Stakeholder consultations are generally considered an essential part of the impact assessment process, as the environmental policies in many countries have been influenced by internationally-accepted best practice, particularly the standards of the World Bank Group. Nevertheless, in practice, implementing the stakeholder consultation process can vary significantly from country to country. Some selected experiences are presented here. While the first three cases illustrate the constraints affecting the consultation process, the last one shows a constructive approach to improve the quality of stakeholder involvement.

Kazakhstan is characterised by bureaucratic controls and a society caught between the communist standards of the Soviet era and the choices presented by a free economy. When SRK began consulting with community groups there in 2006, the community showed lack of interest and faith in the consultation process. SRK was informed that this was the first time a sponsor of a mining project had asked stakeholders for their opinions. Hence, SRK’s first challenge was to convince the community that they had a right to information about the project and that the sponsor would fully address their concerns about the project. The response changed from thinly-attended meetings in the scoping phase to well-attended meetings in the final round of consultations, reflecting the gradual social change occurring in the community. 

In Saudi Arabia, SRK’s experience showed how government requirements might diverge from widely accepted consultation practices. In 2007, accompanied by a representative of the project, SRK consulted with the Saudi Environmental Protection Agency (EPA) as part of an environmental scoping phase for a new mining project. The meeting was held to learn about Saudi national EIA requirements, the licensing process, and to seek permission to consult with the potential project stakeholders for the study. SRK was informed that the government’s Mining Department, responsible for issuing the licence, would require clearances from other relevant governmental departments, such as land, agriculture, water and forestry. SRK was further informed that the Land Department itself would meet with affected communities to get their consent, before providing a ‘no objection’ to the Mining Department. Thereafter, the Land Department would be involved in any negotiations with the community. SRK was asked not to engage directly with community-based stakeholders until the government process was completed, as it might jeopardise potential negotiations. The project sponsor accepted the EPA’s recommendation, and SRK was not able to engage community stakeholders early, or to ensure independent and informed consultation in line with best practice.

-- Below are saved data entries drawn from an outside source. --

Calculated properties

Cs₂CuF₆ in Fm-3m, uniaxial strain ∥ [111]: -2% | MACE-MPA-0 (machine-learned potential) | strain energy E_s: 0.559 meV/atom | axial stress under uniaxial loading (tensile positive): -0.380 GPa
spinel MgGa2O4 in Fd-3m, +1.5% biaxial strain in the (001) plane | PET-MAD-S 1.6+D3(BJ) (machine-learned potential) | strain energy E_s: 2.661 meV/atom | mean in-plane normal stress in the tension-positive convention: 2.728 GPa
costibite CoSbS, -3% equibiaxial strain in (100) | optB88-vdW | strain energy E_s: 24.58 meV/atom | mean in-plane normal stress in the tension-positive convention: -7.885 GPa
TiSiO₄ in Cmmm, under biaxial strain of +2% in the (001) plane, other dimensions fixed | rigid-ion Morse (force field) | strain energy E_s: 12.61 meV/atom | mean in-plane normal stress in the tension-positive convention: 10.09 GPa
Cd₃HgS₂Se₂ in Pmm2, +1.5% equibiaxial strain in (100) | MACE-MPA-0 (machine-learned potential) | strain energy E_s: 2.769 meV/atom | mean in-plane normal stress in the tension-positive convention: 1.039 GPa
clausthalite (PbSe), -2% equibiaxial strain in (111) | PBE | strain energy E_s: 5.446 meV/atom | mean in-plane normal stress in the tension-positive convention: -1.461 GPa
Bi₂Te₃ in R-3m, +2% equibiaxial strain in (0001) | GFN1-xTB (tight binding) | strain energy E_s: 3.221 meV/atom | mean in-plane normal stress in the tension-positive convention: 0.884 GPa
SiC in P3m1, shear strain of +2.25% between the [0001] and [1-100] directions | LDA | strain energy E_s: 2.637 meV/atom | σ_shear: 3.706 GPa
K3AgCr2O8 in P-3m1, +2.25% shear strain between [0001] and [1-100] | PET-MAD-S 1.6 (machine-learned potential) | strain energy E_s: 0.302 meV/atom | σ_shear: 0.258 GPa
GeSi₃ in P-4m2, +1.5% equibiaxial strain in (100) | GFN1-xTB (tight binding) | strain energy E_s: 4.980 meV/atom | mean in-plane normal stress in the tension-positive convention: 2.310 GPa
ScGaIn₂O₆ in R3, shear strain of +5.4% between the [11-20] and [0001] directions | PBEsol | strain energy E_s: 7.205 meV/atom | σ_shear: 3.629 GPa
Pb₄SeS₃ in Pm-3m, +1.2% equibiaxial strain in (001) | PET-OMat-S (machine-learned potential) | strain energy E_s: 3.083 meV/atom | mean in-plane normal stress in the tension-positive convention: 1.456 GPa
FeMoSi₂ in P2₁, shear strain of +4.5% between the [010] and [100] directions | MACE-MPA-0 (machine-learned potential) | strain energy E_s: 7.022 meV/atom | σ_shear: 3.812 GPa
β-Sn, -1% equibiaxial strain in (001) | PET-OMat-S (machine-learned potential) | strain energy E_s: 2.002 meV/atom | mean in-plane normal stress in the tension-positive convention: -1.163 GPa
SbInNi₂O₆ in R3, under biaxial strain of +3% in the (0001) plane, other dimensions fixed | SevenNet-l3i5 (machine-learned potential) | strain energy E_s: 23.65 meV/atom | mean in-plane normal stress in the tension-positive convention: 10.39 GPa
HfPtSe₄ in P2/m, +2.4% equibiaxial strain in (100) | SevenNet-0+D3(BJ) (machine-learned potential) | strain energy E_s: 6.250 meV/atom | mean in-plane normal stress in the tension-positive convention: 1.899 GPa
KMgAs in P4/nmm, -3% biaxial strain in the (100) plane | PBE | strain energy E_s: 10.70 meV/atom | mean in-plane normal stress in the tension-positive convention: -2.197 GPa
TiVMo₂N₄ in P-6m2, shear strain of +0.75% between the [11-20] and [0001] directions | PET-MAD-S 1.6 (machine-learned potential) | strain energy E_s: 0.304 meV/atom | σ_shear: 1.344 GPa
RuNiGe₂ in P2₁/m, +2.4% equibiaxial strain in (001) | PET-MAD-S 1.6 (machine-learned potential) | strain energy E_s: 12.63 meV/atom | mean in-plane normal stress in the tension-positive convention: 5.666 GPa
GaAl₂B₂N₅ in R3m, uniaxial strain ∥ [0001]: -1.2% | PBE | strain energy E_s: 2.351 meV/atom | axial stress under uniaxial loading (tensile positive): -6.815 GPa
η2-AlCu, +2% equibiaxial strain in (001) | EAM (force field) | strain energy E_s: 8.467 meV/atom | mean in-plane normal stress in the tension-positive convention: 4.732 GPa
BiTe in Fm-3m, +1% biaxial strain in the (110) plane | PET-OMAD-S (machine-learned potential) | strain energy E_s: 0.567 meV/atom | mean in-plane normal stress in the tension-positive convention: 0.258 GPa
ScSb₃Se₄Te₂ in R3m, under biaxial strain of +1% in the (0001) plane, other dimensions fixed | LDA | strain energy E_s: 1.944 meV/atom | mean in-plane normal stress in the tension-positive convention: 1.140 GPa
Mg3ZnO4 in Pm-3m, -1% biaxial strain in the (001) plane | PBE | strain energy E_s: 1.905 meV/atom | mean in-plane normal stress in the tension-positive convention: -2.993 GPa
spinel Lu₂CdS₄, +1.6% equibiaxial strain in (001) | PBE | strain energy E_s: 2.726 meV/atom | mean in-plane normal stress in the tension-positive convention: 1.194 GPa
LuNi4Sn in F-43m, +1% biaxial strain in the (001) plane, other dimensions held | MACE-MPA-0 (machine-learned potential) | strain energy E_s: 2.400 meV/atom | mean in-plane normal stress in the tension-positive convention: 2.624 GPa
YNi₄B in P6/mmm, +1.2% equibiaxial strain in (10-10) | PET-OMAD-S (machine-learned potential) | strain energy E_s: 3.208 meV/atom | mean in-plane normal stress in the tension-positive convention: 3.495 GPa
HfTi₂NiSi₄ in Pm, -0.75% equibiaxial strain in (100) | PET-OMat-S (machine-learned potential) | strain energy E_s: 1.093 meV/atom | mean in-plane normal stress in the tension-positive convention: -1.444 GPa
monoclinic ZrO₂, -1.5% equibiaxial strain in (010) | PBE | strain energy E_s: 4.458 meV/atom | mean in-plane normal stress in the tension-positive convention: -3.620 GPa
rutile SnO₂ in P4₂/mnm, uniaxial strain ∥ [001]: -3% | LDA | strain energy E_s: 11.59 meV/atom | axial stress under uniaxial loading (tensile positive): -10.73 GPa
MnFeCo₃Ni₃ in R-3m, -0.8% equibiaxial strain in (0001) | SevenNet-0 (machine-learned potential) | strain energy E_s: 1.044 meV/atom | mean in-plane normal stress in the tension-positive convention: -1.899 GPa
In2Ga5P7 in R3m, +4.5% uniaxial strain along [1-100], other dimensions held | GFN1-xTB (tight binding) | strain energy E_s: 16.54 meV/atom | axial stress under uniaxial loading (tensile positive): 4.879 GPa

SRK’s experience in Brazil shows how the EPA can enhance stakeholder participation in the ESIA process. During 2008, SRK was invited by the client to monitor the scoping phase consultations that local consultants were holding. Potential project stakeholders were invited to attend a day-long workshop. Three workshops were held at different locations, each attended by up to 40 people. A four-member team of consultation experts from the Brazilian EPA facilitated the workshops. In the morning session, participants were given a preliminary project description and asked to identify potential issues. In the afternoon session, the participants were divided into sub-groups to review the terms of reference for the EIA and prepare their recommendations. The workshop format prescribed by the EPA is now standard in the Bahia State of Brazil. Although it requires a day-long commitment from stakeholders, the emphasis is on quality feedback and building a relationship between the project sponsors and the stakeholders. A relatively strong and forthcoming civil society in Brazil contributes to the demand for such extensive procedures. 

The first two experiences illustrate how a country’s social and political situation can pose challenges to stakeholder consultation principles, not just in terms of international practice, but possibly also in the context of host-country laws. On the other hand, the Brazil experience shows how strong stakeholders and regulatory authorities can raise the standard of consultations by working together.

SRK seeks to optimise consultation, even with constraints. Where constraining factors can be overcome, SRK has seen that the effectiveness of the consultation process depends on three key factors – the project sponsor’s willingness to disclose information, the stakeholders’ capacity to understand the process, and the government’s ability to enforce its own policy. As an independent consultant, SRK continues to make efforts to influence participants and promote internationally-accepted stakeholder engagement practices.